WEEE reprocessors criticise Defra over lower collection targets
Following news that the 2017 collection target for waste electrical and electronic equipment (WEEE) was missed by almost 100,000 tonnes, the government has proposed reducing 2018 targets by 14 per cent, triggering dismay from the industry.
The latest statistics from the Environment Agency (EA) showed that 522,901 tonnes of WEEE were collected by producer compliance schemes in 2016/17, falling short of the 2017 target of 622,033. The achieved figure is also almost 60,000 tonnes less than the amount collected the previous year.
The first draft of the 2018 targets from the Department for Environment, Food and Rural Affairs (Defra) sets out a proposed aim of 532,818, which is a 14 per cent decrease from the missed 2017 target. This means compliance schemes would be required to collect only 9,919 tonnes more than was achieved in 2017.
The news has received condemnation from some in the industry. The Environmental Services Association (ESA), representing the UK waste management and recycling industry, said it welcomed the opportunity to comment on the proposed targets before they are finalised on 31 March.
ESA members have blamed the 2017 collection shortfall on leakage from the system, claiming the problem lies in ‘illegal activity’ and poor recording of WEEE prepared for reuse which is not then classified as waste. In a statement released yesterday (15 March) the ESA said: ‘The correct response to this situation is not to reduce WEEE collection targets to the level of 2017 collections, as Defra proposes, but to hold 2018 targets at broadly 2017 levels while tackling the problem of illegal leakage and non-recording of the WEEE that is out there.’
Roy Hathaway, ESA Policy Adviser, commented: “Defra should heed the criticism from right across the waste management sector that reducing the WEEE collection targets by 14 per cent is not the right way to tackle the shortfall in last year’s targets, much less to move the industry forward to meet the higher targets for 2019 and beyond.”

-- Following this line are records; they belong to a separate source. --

When a surface In atom (bonded to 5 O, and to N of the adsorbate; 0.7 Å below the adsorbate-free surface's top heavy atom; one of 2 alike) beside the adsorbed product of the step SiMe3(NMe2) → SiMe3* + NMe2* on bare (111) slab of bixbyite-phase In₂O₃ (surface coverage 0.56 nm⁻²) is calculated with r2SCAN+rVV10 (remark: the product may have lower forms), the shortest bond length In-O is 2.15 Å, the longest bond length In-O is 2.40 Å and the bond length In-N (to the adsorbate) is 2.36 Å.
Computed values

We ran optB86b-vdW on WCoCuAl (Pmm2) and found that its density of states within about 0.2 eV of the Fermi level is 0.591 states/eV per atom and its mean Fermi velocity is 3.528 10⁵ m/s.

We ran r²SCAN on ordered Ge₀.₂Si₀.₈C (P3m1) and found that its volume is 10.6 Å³ per atom.

When RbYAg₈ (C2/m) is calculated with PBEsol, the density of states within about 0.2 eV of the Fermi level is 0.329 states/eV per atom.

We ran r²SCAN on spinel CoNi₂S₄ ((001) plane strained biaxially by +1.2%) and found that its computed band gap is 0.00 eV. In the lab, unstrained CoNi2S4 (spinel, Fd-3m) shows a band gap of 0 eV (metallic, no gap).

We ran EAM (force field) on TaW (Cmmm) (-3% [010] uniaxial strain) (remark: without LO-TO splitting) and found that its highest zone-center phonon frequency is 194 cm⁻¹.

We ran PBEsol on SiSb (P6̄m2) and found that its volume is 21.3 Å³ per atom.

When Sr3AsSb (Pm-3m) (at 2 GPa) is calculated with BLYP, the volume is 38.9 Å³ per atom.

We ran r²SCAN on Au4InBi (R3) and found that its volume is 20.8 Å³ per atom.

When MgAl₂ZrO₆ (P4/mmm) is calculated with SCAN, the shear modulus (Hill average) is 123.9 GPa, the Young's modulus (Hill average) is 313.2 GPa, the elastic constant C11 is 440.8 GPa, the elastic constant C12 is 112.7 GPa and the elastic constant C13 is 122.3 GPa.

When BiGaS₃ (P2₁/m) is calculated with PBE0@PBE, the computed smallest direct gap is 3.063 eV.

We ran SevenNet-0 (machine-learned potential) on K₂PbO₃ (Cmc2₁) and found that its volume is 19.5 Å³ per atom. Experimentally, K2PbO3 (P63/mcm) has a volume of 15.87 Å³/atom (diffraction).

When HfZrTiN3 (P3m1) (-3% biaxial strain in the (0001) plane) is calculated with PET-MAD-S 1.6 (machine-learned potential), the volume is 10.8 Å³ per atom.

When TiMoRu₂ (P4/mmm) (same cell size and shape as TiTaRu₂) is calculated with LDA, the computed band gap is 0.00 eV.

We ran PBE on TaNbMo3 (R3m) (+3.6% uniaxial strain along [1-100]) and found that its volume is 16.8 Å³ per atom.

We ran vdW-DF-cx on CuGeO2 (P4/nmm) and found that its density of states within about 0.2 eV of the Fermi level is 0.302 states/eV per atom.

When ordered GaP₀.₈As₀.₂ (R3m) is calculated with PET-OMat-S (machine-learned potential), the formation energy is -0.40 eV per atom.

We ran mBJ on YSi₂TaO₈ (I4̄m2) (under +3% shear between [001] and [110]) and found that its computed band gap is 4.82 eV.

When BaAu2 (P6/mmm) is calculated with PBE+D3, the formation energy is -0.64 eV per atom.

When FeB-type TiSi (Pnma) is calculated with PBEsol, the lattice constant a is 6.452 Å, the lattice constant b is 3.623 Å, the lattice constant c is 4.964 Å, the density is 4.348 g/cm³, the mean distance to the nearest neighbour is 2.468 Å and the shortest distance from Ti to its first shell of neighbours is 2.545 Å. As measured, TiSi (Pnma) has a = 6.55, b = 3.64, c = 4.99 Å (published cell of synthetic TiSi, on the paper's own axes) and a density of 4.34 g/cm³ (FeB type).

We ran PBE on WZrSTe3 (P3m1) and found that its density of states within about 0.2 eV of the Fermi level is 0.434 states/eV per atom.

We ran SevenNet-0 (machine-learned potential) on Al₄NbC₄ (P3̄m1) and found that its shear modulus (Hill average) is 86.89 GPa, its Young's modulus (Hill average) is 224.1 GPa, its elastic constant C11 is 309.5 GPa, its elastic constant C12 is 156.2 GPa, its elastic constant C13 is 89.78 GPa and its elastic constant C33 is 310.5 GPa.

We ran LDA on ordered Ga₀.₂Al₀.₈As (Imm2) and found that its lowest optical phonon at the zone centre (negative if imaginary) is 67.66 cm⁻¹, its mean electronic relative permittivity is 10.18 and its long-wavelength refractive index (mean over directions) is 3.191.

When ordered Ga₀.₇₅Al₀.₂₅As (Amm2) is calculated with PBE, the mean electron effective mass is 0.03 electron masses.

When GeScSbTe₄ (R3m) (+1.6% biaxial (0001) strain at constant perpendicular cell length) is calculated with LDA, the computed band gap is 0.00 eV.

PBEsol predicts that tetragonal ordered Hf0.5Ti0.5N [P4/mmm, No. 123] (-1% biaxial strain in the (001) plane) has a lowest optical phonon at the zone centre (negative if imaginary) of 211.3 cm⁻¹.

He added that new actions to address illegal leakage of WEEE should be funded with the revenue raised through last year’s compliance fees.
Targets 'lack ambition'
The AATF (Approved Authorised Treatment Facility) Forum, representing operators of WEEE processing plants, said the proposed 2018 targets ‘lack ambition’, agreeing with the ESA that there is ‘significant leakage’ in the system and adding that the compliance fee system has created a ‘lack of incentive to collect WEEE’, leading to ‘potentially obligated WEEE being processed through informal – and often environmentally damaging – disposal routes’.
With the UK continuing to move the goalposts closer, it is unclear whether the country will be able to meet the challenge of the EU-wide WEEE targets, which are set to rise in 2019 to 65 per cent of the weight of new products placed on the market. However, it has been questioned how successfully the UK’s WEEE collection targets reflect the evolving nature of the material.

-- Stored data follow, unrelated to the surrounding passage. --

Simulation summary

Sc-Ru-Ag compound Sc8RuAg2 in C2/m by r²SCAN => interband part of Im ε(ω) at a photon energy of 3 eV 12, interband part of Im ε(ω) at a photon energy of 5 eV 4.8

Calculated properties

HgSbNI2 (Amm2) by rev-vdW-DF2 → me* 0.83 m0
niobium tungsten rhenium selenide NbW2ReSe8 (Pmm2) by GFN1-xTB (tight binding) (remark: doubtful: it relaxed to a cell whose proportions differ from the given one's by over 8%) → me* 1.51 m0
YScAl2N4 (Pmmm) by AM05 → me* 0.21 m0
ordered Sn0.25Si0.75O2 (Pmm2), under uniaxial strain of +2% in the [001] direction by DFT (PBE) → me* 0.32 m0
HfZr2SnS8 (I-4) by DFT (PBEsol) → me* 0.50 m0
B1 magnesium monoxide by DFT-LDA → me* 0.36 m0
CsScPBr (R3m) by DFT (PBE) → me* 0.81 m0
ordered In0.75Ga0.25P (R3m) by PBEsol+D3(BJ) → me* 0.09 m0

DFT results

[DFT-PBE] tetragonal Pd3Co4Fe7 (space group #123): volume per atom = 13 Å^3/atom
[DFT-r2SCAN] monoclinic TiGeSiO6 (space group #3), biaxial ε∥ = -1%, (001) plane: volume per atom = 16 Å^3/atom
[DFT (LDA)] rhombohedral TaVLi2O6 (space group #146): volume per atom = 10 Å^3/atom
[PET-OMAD-S (machine-learned potential)] hexagonal VTaN2 (space group #174), at 6 gigapascals: volume per atom = 10 Å^3/atom
[GFN1-xTB (tight binding)] trigonal Al3Ga3PAs5 (space group #156): volume per atom = 23 Å^3/atom
[PET-OMAD-S (machine-learned potential)] Sc3AlN4 (space group Cmmm), +0.8% biaxial strain in the (001) plane: volume per atom = 11 Å^3/atom
[DFT-PBEsol] rhombohedral CrTiN2 (space group #166), at 4.5 gigapascals: volume per atom = 9 Å^3/atom
[PBE+D3(BJ)] trigonal WSSe (space group #156): volume per atom = 19 Å^3/atom
[PBE+D3(BJ)] GaSbTe3 (space group R3m): volume per atom = 29 Å^3/atom
[DFT-PBE] tetragonal CrPbO2 (space group #123): volume per atom = 14 Å^3/atom
[DFT-PBE] zinc-blende WN, at 8 gigapascals: volume per atom = 12 Å^3/atom [measured: WN (P-6m2) at ambient pressure: volume 10.23 Å³/atom (diffraction)]
[DFT-PBE] monoclinic Sn2NiCuAg4 (space group #6): volume per atom = 18 Å^3/atom
[DFT-PBEsol] monoclinic AlGa3InPAs4 (space group #8): volume per atom = 23 Å^3/atom
[DFT-r2SCAN] orthorhombic Nb2ZrHfO8 (space group #38): volume per atom = 11 Å^3/atom
[DFT-PBEsol] cubic GaMg3C (space group #221): volume per atom = 17 Å^3/atom
[DFT-PBE] cubic RhO2 (space group #225): volume per atom = 10 Å^3/atom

Mark Burrows-Smith, CEO of the country’s largest WEEE compliance provider REPIC, suggested in September last year that the 2017 targets were too ambitious, adding: “REPIC strongly believes that more evidence-based research is required to help set future collection targets.” He raised the point that the tonnage of household electrical and electronic equipment (EEE) put on the market has been falling year on year, making it “unsurprising” that the amount of WEEE produced is down.
John Redmayne of the European Recycling Platform UK also suggested that reasons for the missed target could be more nuanced, asking: “is more WEEE being collected outside of the producer compliance system? Are EEE and WEEE getting lighter? Do these explain why collections of most WEEE streams - particularly LDA and Display - have dropped? And is this why less EEE was put on the UK market than in the previous year for the first time in five years?”